Him: which of these two fanny packs is better?
Me:
Me:
Him: you can say neither
Me: oh thank goodness!
The pig jumped into bed with my 6-year-old all by herself.
It was super cute.
Then the pig threw up all over her.
Considerably less cute.
My kind of messy bun is cinnamon.
Optimus Prime implies the existence of Optimus Fresh, and for a nominal monthly fee, Optimus Audible.
ME: i’ve been feeling sick lately
FRIEND: maybe you should see a doctor
ME: *google image searches “doctor”* haha you’re right, they look awesome
Live by one rule: trust no one but yourself. But at the same time, can I borrow your car tomorrow night?
Wife: That was so nice of you to chop wood for all the neighbors
Me: RANDOM AXE OF KINDNESS
Why is Gorgeous the only thing you can be Drop-Dead. I wanna be drop-dead silly. Let my enemies crumble before me, overcome by the depths of my whimsy
AH WONDERFUL I SEE THE JOB APPLICATION HAS CHOSEN TO IGNORE MY BEAUTIFULLY CRAFTED RESUME IN LIEU OF MAKING ME ENTER MY INFORMATION LINE BY LINE ONTO SOME SORT OF WEBSITE FROM THE 1800S
Hypothetically, when is the right time to tell your divorce attorney that you’ve never been married and you love spending time with him?
Me: what’s your favorite number
Golfer: 4
Hypochondriac: 6
Guy From Memphis: 10
Cannibal: 18
Ballerina: 22
Bargain Hunter: 241
Whenever I want my son to visit I tell him our dog keeps going in his old bedroom trying to find him.
I couldn’t find my car scraper this morning so I had to use a store discount card to scrape the ice. Didn’t really work tho, only got 20% off.
[Speed Date]
Me: Hi. Could you show me on this Venn Diagram where alcohol & donuts overlap in your daily life?
Him: I..
Me: Too slow. NEXT!
Sleep is just something clowns made up so they can eat you.
No one in movies or TV shows ever properly freak out when they see someone eat sauce off a wooden spoon then put the spoon that they just licked back in the sauce.
*packing suitcases*
kid 1: stuffed animals, toy cellphone in side pocket
kid 2: stick
Hey, cooking directions on the sides of packages: Nobody knows the wattage of their microwave.
Things that go bump in the night except it’s me sneaking back in from the pub.
For Lent, I am giving up “JESUS”.
PS: To be clear, I won’t use his name as my first attempt on Wordle for the next 40 days.
i’ll never forget what my Grandad said to me just before he kicked the bucket
“Grandson…
how far do you think I can kick this bucket?”
Cop: You look pretty beat up, how many attackers did you say there was?

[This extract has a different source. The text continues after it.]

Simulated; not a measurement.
{"formula": "Y2Mo3O12", "space_group": "Pbcn", "property": "surface energy and band edges", "of": {"face": "(1 0 0)", "termination": "O, with O at 0.99 Å and MoO at 1.31 Å beneath it as cut"}, "method": {"name": "r²SCAN on a slab, with HSE06 for the band edges that are marked so", "program": "dft", "known_error": "In our tests on ten faces, ionisation energies were on average 0.4 eV off in HSE06 and 0.8 in r²SCAN, and up to 1.1 and 1.7 too low (MgO), and seven faces' affinities 0.3 and 0.4 eV off on average, and up to 0.9 and 1.2; the surface energy is untested."}, "notes": ["The band edges are the crystal's own, and leave out the face's states in the gap.", "The cut breaks 3.9 Y–O (2.23 Å) bonds per nm², for the two new faces together.", "The slab is bare and stoichiometric. A learned potential (PET-OMat) chose its cut and starting positions, from which r²SCAN relaxed it, with its middle held. A reconstruction may have been missed.", "The remaining notes are on the crystal's structure and ground state.", "A real form can lie above another if it is made at high pressure or temperature. DFT can also misrank two forms, as r²SCAN puts rutile above anatase, and hcp Co above bcc.", "In a wide-gap oxide of Ti, V, Nb, Ta, Mo or W, the gap in r²SCAN is typically 0 to 15% below the measured edge of absorption, by our tests."], "caution": "Some of these results are doubtful; see the notes after them.", "structure": {"cell": {"a": 13.981, "b": 10.019, "c": 10.128}, "sites": [["Y", "8d", 0.118, 0.2492, 0.0327], ["Mo", "4c", 0, 0.974, 0.25], ["Mo", "8d", 0.1434, 0.3924, 0.3838], ["O", "8d", 0.0329, 0.3214, 0.4286], ["O", "8d", 0.0606, 0.1273, 0.865], ["O", "8d", 0.0835, 0.0762, 0.1675], ["O", "8d", 0.1395, 0.4338, 0.9111], ["O", "8d", 0.1645, 0.361, 0.215], ["O", "8d", 0.2353, 0.3212, 0.4802]], "relaxed_in": "r²SCAN", "starting_structure": "a calculated one from the Materials Project", "slab": {"atoms": 136, "thickness_A": 28.0, "surface_cell": {"a": 10.02, "b": 10.13, "gamma": 90.0}}}, "values": {"surface_energy_J_per_m2": 0.39, "ionisation_energy_eV": 8.4, "electron_affinity_eV": 3.99, "ionisation_energy_hse06_eV": 9.17, "electron_affinity_hse06_eV": 3.7, "gap_at_face_eV": 4.03, "filled_surface_states_above_valence_top_eV": 0.38, "tensile_surface_stress_averaged_over_directions_N_per_m": 0.5, "outer_atoms_move_out_from_slab_middle_A": {"O": -0.15}}, "ground_state": {"method": "r²SCAN", "program": "dft", "energy_above_hull_meV_per_atom": 8, "magnetic_order": "none"}, "notes_on_the_results": {"notes": ["The surface stress isn't converged with thickness: a thinner slab gives 0.2 N/m.", "The remaining notes are on the crystal's structure and ground state.", "The crystal lies 8 meV per atom above another structure of this formula, one built by analogy with a form of Sm₂Mo₃O₁₂, in space group C2/c."]}, "run_times": {"this_property": ["The learned potential PET-OMat, first guess at the structure, which DFT may not use (68 atoms): 16 s on 4 vCPUs (AMD EPYC).", "The learned potential PET-OMat, screening and relaxations of candidate slabs, 6 runs: from 10 s (at most 128 atoms) to 18 min (at most 200 atoms, 8 faces) on 16 vCPUs, summing to 40 min.", "r²SCAN relaxation in a fixed cell, 8 runs (4 k-points, cell with vacuum): from 43 s (68 atoms, 6 steps) to 9.2 min (204 atoms, 10 steps) on 16 vCPUs (AMD EPYC), summing to 44 min.", "r²SCAN single point, 15 runs: from 18 s (68 atoms, 2×2×2 k-mesh) to 3.3 min (204 atoms, 4 k-points, cell with vacuum) on 16 vCPUs (AMD EPYC), summing to 17 min.", "r²SCAN single point with band energies, 6 runs: from 15 s (68 atoms, 4 k-points, bands at 1 k-point) to 7.0 min (204 atoms, 4 k-points, bands at 14 k-points, cell with vacuum) on 16 vCPUs (AMD EPYC), summing to 23 min.", "HSE06 single point with band energies (68 atoms, 4 k-points, bands at 3 k-points): 71 s on 32 vCPUs (AMD EPYC).", "HSE06 single point (68 atoms, 4 k-points, cell with vacuum): 94 min on 16 vCPUs (AMD EPYC).", "HSE06 single point, 3 runs (136 atoms, cell with vacuum): from 77 min (1 k-point) to 2.0 h (2 k-points) on 32 vCPUs (Intel Xeon), summing to 5.0 h.", "Together these used 219 vCPU-hours.", "These runs were for 4 cuts of its faces together."]}}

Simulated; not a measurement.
{"formula": "La2CoAg", "space_group": "Amm2", "property": "relaxed structure and formation energy", "method": {"name": "r²SCAN", "program": "dft", "known_error": "On magnetic metals in our tests, it missed measured formation enthalpies by 0.08 eV per atom and volumes by 2% on average. Its competing phases and elements may have used any of our builds. Put on one zero, their energies agreed within 0.13 meV per atom in nine of ten, but about one magnetic run in fifty ended in another state."}, "notes": ["DFT took every step of the relaxation. No distortion of lower symmetry was looked for, except any that an order of spins or orbitals brings, so the crystal may be unstable against one.", "The hull is built from a list of measured and predicted phases of these elements, in the same method. Most of those were relaxed by a learned potential and then loosely by DFT, which in a few left the potential's cell as it was.", "In our tests the cohesive energies of 22 transition metals missed by 0.4 eV per atom on average, and a compound carries its elements' errors in proportion.", "The states at the Fermi level are averaged over about 0.1 eV.", "A label such as La1 counts that element's sites, in the structure's order.", "The formation energy is relative to double hcp La, ferromagnetic fcc Co (lower in r²SCAN than its usual form) and fcc Ag.", "r²SCAN puts the magnetic metals Cr, Fe and Co too low in energy beside many of their compounds, so one that has been made can seem unstable, most of all where that element is among its competing phases. In our tests, the formation energies of CoSb, Co₂P, Zr₂Co, HfCo₂, FeGe, FeSi and Cr₃Si lay about 0.1 to 0.2 eV per atom above measured ones, but those of Pt's alloys with Cr or Fe (CrPt₃, FePt, FePt₃ and Fe₃Pt) lay about as far below.", "r²SCAN can give a metal moments that are too large, or that the real one lacks, and can choose the wrong order."], "caution": "Some of these results are doubtful; see the notes after them.", "values": {"formation_energy_eV_per_atom": -0.043, "energy_above_hull_meV_per_atom": 126, "cohesive_energy_eV_per_atom": 3.91, "band_gap_eV": 0.0, "states_at_fermi_level_per_eV_per_atom": 0.67, "unenhanced_sommerfeld_coefficient_mJ_per_K2_per_mol_of_atoms": 1.57, "density_g_per_cm3": 7.06, "volume_Å3_per_atom": 26.15, "magnetic_order": "antiferromagnetic", "kind_of_order_is_decided_in_this_method": true, "net_moment_μB_per_formula_unit": 0.0, "dimensions_of_bonding": 3, "is_polar": true, "nearest_neighbours_Å": {"Co–Ag": 2.96, "La–Co": 3.05, "La–Ag": 3.07}, "neighbours": {"La1": "3 Co (1 at 3.05 and 2 at 3.16 Å), 4 Ag at 3.20 Å and 8 La (2 at 3.92 and 6 at 3.94 Å)", "La2": "3 Ag (2 at 3.07 and 1 at 3.18 Å), 4 Co at 3.17 Å and 8 La (2 at 3.92 and 6 at 3.94 Å)", "Co": "2 Ag at 2.96 Å and 7 La (1 at 3.05, 2 at 3.16 and 4 at 3.17 Å)", "Ag": "2 Co at 2.96 Å and 7 La (2 at 3.07, 1 at 3.18 and 4 at 3.20 Å)"}, "shortest_distances_of_other_pairs_Å": {"Co–Co": 3.92, "Ag–Ag": 3.92}, "lowest_mixture_of_other_formulas": [{"formula": "LaCo", "space_group": "P6_3/mmc", "share_of_atoms": 0.5, "formation_energy_eV_per_atom": -0.07, "structure_is_from": "our own calculations"}, {"formula": "LaAg", "space_group": "Pnma", "share_of_atoms": 0.5, "formation_energy_eV_per_atom": -0.268, "structure_is_by_analogy": true}], "energy_above_that_mixture_meV_per_atom": 126}, "structure": {"cell": {"a": 4.819, "b": 3.919, "c": 11.079}, "sites": [["La", "2a", 0, 0, 0], ["La", "2b", 0.5, 0, 0.2817], ["Co", "2a", 0, 0, 0.7243], ["Ag", "2b", 0.5, 0, 0.5689]], "relaxed_in": "r²SCAN", "before_relaxation": {"source": "a guess, made by putting other elements into a known structure and scaling its cell", "space_group": "Amm2", "cell": {"a": 4.69, "b": 3.946, "c": 11.001}, "sites": [["La", "2a", 0, 0, 0], ["La", "2b", 0.5, 0, 0.2798], ["Co", "2a", 0, 0, 0.735], ["Ag", "2b", 0.5, 0, 0.5602]]}}, "notes_on_the_results": {"notes": ["Started from a learned potential's guess instead, DFT relaxes the crystal into another form, which isn't clearly lower.", "Another structure of this formula, one from Alexandria in space group P2_1/m, lies 58 meV per atom below the crystal. That structure has a formation energy of −0.101 eV per atom and 25.9 Å³ per atom, and is listed with 8 atoms in its primitive cell. On its own mesh of k-points, that structure's gap is zero in r²SCAN."]}, "run_times": {"relaxation_and_ground_state": ["The learned potential PET-OMat, first guess at the structure, which DFT may not use (4 atoms): 10 s on 4 vCPUs (Intel Xeon).", "r²SCAN single point, 13 runs: from 13 s (4 atoms, 420 k-points, light settings) to 69 s (8 atoms, 210 k-points, spin-polarised, light settings) on 4 vCPUs (Intel Xeon), summing to 7.7 min.", "r²SCAN single point, 3 runs (8 atoms, spin-polarised): from 16 s (432 k-points) to 36 s (240 k-points, light settings) on 16 vCPUs, summing to 82 s.", "r²SCAN relaxation, 3 runs (4 atoms): from 20 s (420 k-points, 2 steps) to 83 s (420 k-points, 14 steps) on 4 vCPUs (Intel Xeon), summing to 2.4 min.", "r²SCAN relaxation, 4 runs: from 8 s (4 atoms, 420 k-points, spin-polarised, 4 steps) to 1.8 min (4 atoms, 1,920 k-points, spin-polarised, 5 steps) on 16 vCPUs, summing to 2.5 min.", "r²SCAN single point with band energies (8 atoms, 432 k-points, bands at 204 k-points, spin-polarised): 29 s on 16 vCPUs (AMD EPYC).", "Together these used 1.8 vCPU-hours."]}}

[flashback to me showing the cat my nunchuk skills]
Me: Easily 10
“Why don’t you want to have kids?”
*motions hysterically in every direction*
I’m at the age where my mind firmly believes I’m 29, my humor suggests I’m 12 and my body possibly died in the Civil War.
Step aside coffee, this is a job for alcohol.
Please be more careful with your tacos. I just found them in my mouth.
When I was younger, I thought a taxidermist was a dermatologist that arrived in taxis.
guy in a zombie apocalypse who just keeps saying “the zombies are more afraid of us than we are of them” and stands up tall and waves his arms around and yells at them and he turns out to be 100% right
My husband and I have never had couples counseling, but we once had a third person help guide us out of a tight parking spot. Saved our marriage.